That covers the absolute basics of your video equipment. Next, you need to know how to get the best out of your camera settings.
How to Optimize Your Smartphone Camera Settings to Create Quality Video
There are four main factors of your smartphone camera you need to consider: resolution, frame speed, lenses, and lighting.
Most smartphones can now shoot in at least 1080HD, and even 4K. But the clue is in the name: 4K will take up 4 times the storage space compared to HD video. When you’re just starting out, you’re short on storage, or you don’t plan to view the clip except on mobile, stick with HD! You only need to use 4K if you want to crop the video or show it on a larger screen.
You can adjust the frame speed on your smartphone camera to change the film quality or work with slow motion. The closest video quality to natural vision is 24 frames per second (fps) so you can usually just shoot in 24 or even 30fps. iPhones also offer a super slow motion setting so you can film at 120fps and slow the footage down even more.

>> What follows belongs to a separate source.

First-principles data

SevenNet-0 (machine-learned potential) gives the tantalum hafnium manganese antimonide Ta$_{3}$Hf$_{2}$MnSb$_{2}$ [Pm] a formation energy per atom of -0.1 eV atom⁻¹.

DFT results

Hg3As4O12 (P-31m) was studied in r2SCAN meta-GGA, where its electron density-of-states effective mass equals 0.23 m_0, its electron effective mass in the lightest direction equals 0.18 m_0, its electron effective mass in the heaviest direction equals 0.26 m_0, its energy of the next band above the CBM at the same k-point, relative to the CBM equals 2.43 eV, its hole density-of-states effective mass equals 2.82 m_0 and its minimum eigenvalue of the hole effective-mass tensor equals 0.61 m_0.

And if you want to hedge your bets, with the option to show the video at normal speed in slow motion, it’s safest to film at 30fps.

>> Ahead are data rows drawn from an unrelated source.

DFT results

Ca2AgAl intermetallic (P4/mmm) | r²SCAN | unscreened plasma energy of free electrons: 5.37 eV | least unscreened plasma energy over polarisations: 4.81 eV | lowest plasmon: 10.60 eV | plasmonic quality −ε1/ε2 at 633 nm: 0.86 | sunlight absorbed by an opaque piece: 33 % | daylight through a 10 nm film: 46 %
HfTiSi (P-62m) | r²SCAN | unscreened plasma energy of free electrons: 2.79 eV | least unscreened plasma energy over polarisations: 1.90 eV | lowest plasmon: 18.42 eV | plasmonic quality −ε1/ε2 at 633 nm: 0.11 | sunlight absorbed by an opaque piece: 45 % | daylight through a 10 nm film: 30 %
Mn2RhSi (F-43m) | r²SCAN | unscreened plasma energy of free electrons: 3.14 eV | lowest plasmon: 18.73 eV | sunlight absorbed by an opaque piece: 48 % | daylight through a 10 nm film: 22 % | mean interband ε2 from 800 to 2500 nm: 27
Zr3C2As (P6_3/mmc) | r²SCAN | unscreened plasma energy of free electrons: 4.09 eV | least unscreened plasma energy over polarisations: 2.18 eV | lowest plasmon: 19.57 eV | sunlight absorbed by an opaque piece: 50 % | daylight through a 10 nm film: 26 % | width of hyperbolic range: 0.43 eV
hafnium zirconium nitride Hf3ZrN (Immm) | r²SCAN | unscreened plasma energy of free electrons: 3.29 eV | lowest plasmon: 17.05 eV | plasmonic quality −ε1/ε2 at 633 nm: 0.15 | sunlight absorbed by an opaque piece: 42 % | daylight through a 10 nm film: 27 % | width of hyperbolic range: 0.00 eV
calcium lanthanum sulfide Ca3LaS4 (Cmmm) | r²SCAN | unscreened plasma energy of free electrons: 3.30 eV | least unscreened plasma energy over polarisations: 3.07 eV | lowest plasmon: 1.45 eV | interband onset: 1.71 eV | width of clear window above plasmon: 0.27 eV | sunlight absorbed by an opaque piece: 70 %
yttrium iridium germanide Y2IrGe2 (P4/mbm) | r²SCAN | unscreened plasma energy of free electrons: 3.19 eV | least unscreened plasma energy over polarisations: 3.11 eV | lowest plasmon: 16.52 eV | sunlight absorbed by an opaque piece: 55 % | daylight through a 10 nm film: 30 % | width of hyperbolic range: 0.00 eV
AgGa2 intermetallic (P4/mmm) | r²SCAN | unscreened plasma energy of free electrons: 7.69 eV | least unscreened plasma energy over polarisations: 7.08 eV | lowest plasmon: 13.74 eV | plasmonic quality −ε1/ε2 at 633 nm: 0.48 | sunlight absorbed by an opaque piece: 26 % | daylight through a 10 nm film: 15 %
Task: estimate the DD-PBE0 result for Ba5TeSe4 in Immm.
Answer: computed smallest direct gap 3.082 eV

Q: What does GLLB-SC give for HfZr₂SiC₄ in P3m1, No. 156 (under biaxial strain of -0.75% in the (112̄0) plane)?
A: The computed smallest direct gap is 1.828 eV.

Task: estimate the r2SCAN meta-GGA result for Cd8S6SeTe in R3m (-2% uniaxial strain along [0001]).
Answer: computed smallest direct gap 0.210 eV

Task: estimate the HSE06 hybrid DFT result for GaAsS₄ in I4̄, No. 82 (under 4.5 GPa).
Answer: computed smallest direct gap 3.045 eV

Q: What does HSE06 hybrid DFT give for Ge₂SSe₃ in P1̄, No. 2 (with the lattice vectors of Hf₂SSe₃)?
A: The computed smallest direct gap is 0.671 eV.

In experiments on CdSe (α, P63mc), the band gap is 1.74 eV (298 K).
Q: What does HSE06 hybrid DFT give for cadmium selenide in R3m, No. 160?
A: The computed smallest direct gap is 1.500 eV.

Task: estimate the HSE06 hybrid DFT result for Zn₃HgW₂O₈ in P1, No. 1 (uniaxially strained by -2.4% along [001]).
Answer: computed smallest direct gap 1.961 eV

As measured, MgZnO2 (alloy, P63mc) has a band gap of 4.5 eV (film).
Q: What does mBJ give for MgZnO₂ in P4̄m2, No. 115 (uniaxially strained by -2% along [001])?
A: The computed smallest direct gap is 3.845 eV.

Computed values

HSE06 on r²SCAN geometries predicts that an O atom (bonded to 2 In and 1 Ga; to 2 In, 1 Ga and 1 Zn without the defect; 2.46 Å from the defect) at an O vacancy holding one H (charge +1; as H on metal; the missing O was bonded to 2 In, 1 Ga and 1 Zn; nearest metals In at 2.1 Å, Zn at 2.2 Å, Ga at 2.2 Å, In at 2.8 Å and Ga at 3.3 Å) in amorphous InGaZnO4 (cooled at 3 K/ps) (remark: such values missed their lab check; a learned potential made the glass; includes a lasting rearrangement of the glass) has a C_Q(¹⁷O) of -3.39 MHz.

InGaZnO4 (amorphous), O atom (bonded to 1 In and 3 Ga; 3.21 Å from the defect) at an O vacancy holding one H (charge +1; as H on metal; the missing O was bonded to 2 Ga and 1 Zn; nearest metals Ga at 1.8 Å, Zn at 2.0 Å, Ga at 2.8 Å, Zn at 3.2 Å and In at 3.3 Å) by r2SCAN (remark: not checked against measurements; a learned potential made the glass; without the cell's charged background, about 0.2 eV higher per unit of positive charge; with the core hole its sign may differ) -> initial-state O 1s binding-energy shift (relative to its element's mean in the defect-free film) 0.05 eV, initial-state O 1s binding-energy shift (relative to the same atom without the defect) -0.29 eV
Within GLLB-SC, trigonal BeCdNCl in No. 156 (remark: doubtful) is found to have a hole mass (harmonic mean over directions) of 0.615 m_e.
Within PET-OMat-S (machine-learned potential), cubic VPd₂Pb in No. 225 (remark: not the ground state) is found to have a formation energy of -0.01 eV per atom.
Within PBE, tetragonal InAuO in No. 123 is found to have a volume of 18.2 Å³ per atom.
hexagonal HfSiC₂ in No. 186 (+1.5% (10-10) biaxial strain, out-of-plane dimension fixed) was studied in r2SCAN, where its computed smallest direct gap equals 1.376 eV.
wurtzite ZnO in P63mc (-0.5% uniaxial strain along [11-20]) was studied in Tersoff (force field), where its volume equals 11.8 Å³ per atom. Measurements on unstrained ZnO (P63mc) find a volume of 11.80 Å³/atom (diffraction).
trigonal ordered SnS₁.₅Se₀.₅ in No. 156 was studied in PBEsol+D3(BJ), where its computed smallest direct gap equals 1.193 eV.
elpasolite K₂NaAlF₆ ((111) in-plane biaxial strain of +1%) was studied in PBEsol, where its static dielectric constant equals 7.8.
Within SevenNet-0 (machine-learned potential), cubic PbSnHfTiO₆ in No. 216 is found to have a volume of 13.3 Å³ per atom.
Within GLLB-SC, a freestanding sheet of ordered GaTe₀.₅Se₀.₅ is found to have a computed band gap of 2.17 eV.
cubic Mg₄Co₇As₆ in No. 229 was studied in PBE, where its largest spin moment on one atom equals 0.000 μB.
Within PBEsol, GaBP2 in R3m is found to have a computed smallest direct gap of 1.222 eV.
Within PBE+U, Heusler TmAu₂In in No. 225 is found to have a density of states within about 0.2 eV of the Fermi level of 2.238 states/eV per atom, a mean Fermi velocity of 1.985 10⁵ m/s, a spin polarisation near the Fermi level of -80.19 % and a largest spin moment on one atom of 1.422 μB.
Within WC, MnCoPt3Ni3 in P-4m2 is found to have a density of states within about 0.2 eV of the Fermi level of 1.283 states/eV per atom, a spin polarisation near the Fermi level of -51.96 % and a largest spin moment on one atom of 3.060 μB.
tetragonal BaSrIrO₄ in No. 107 ((001) in-plane biaxial strain of -2.4%) was studied in MACE-MPA-0 (machine-learned potential), where its volume equals 14.7 Å³ per atom.
Within PBE+D3(BJ), monoclinic FeSbS₄ in No. 8 is found to have a volume of 19.0 Å³ per atom.
Within PBE+D3(BJ), trigonal Mg₂SiO₄ in No. 164 (+2% [0001] uniaxial strain, lateral dimensions fixed) is found to have a mean electron effective mass of 0.39 electron masses.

Flip your smartphone over and look at how many lenses it has on the back. For example, the iPhone 14 Pro has three lenses: standard (for normal filming), ultra-wide (for a wider field of view), and telephoto (for zooming in). That’s the gold standard. Anything from an iPhone 11 upwards will have both standard and ultra-wide lenses and many Android models offer these features, too. You can switch between lenses by adjusting your camera settings or simply by zooming in or out before you start filming. The only lens you should never use is the “selfie” lens on the front of your camera—it’s always lower quality than the standard lens. Instead, for selfie videos, flip your phone around and film yourself with the standard lens.
The biggest weakness of smartphone cameras is their lighting. They struggle in low light, which can include simply being indoors. You can spot videos with poor lighting by the grainy, murky quality. So you’ll have to give your camera a boost by setting up the right lighting. Use natural light whenever possible but don’t shine it directly at the camera. Stand near a window, or experiment with the right location outdoors. If you can’t manage that, it’s worth investing in a cheap studio light so you can brighten up your videos.
You should think about these settings every time you film a piece of video content.
Always ask yourself:
- Where will this clip be watched? Is it just for mobile or do I need to film a video that will look good on larger screens, too?
- How do I plan to edit this video? Do I need a higher frame rate so that I can slow it down?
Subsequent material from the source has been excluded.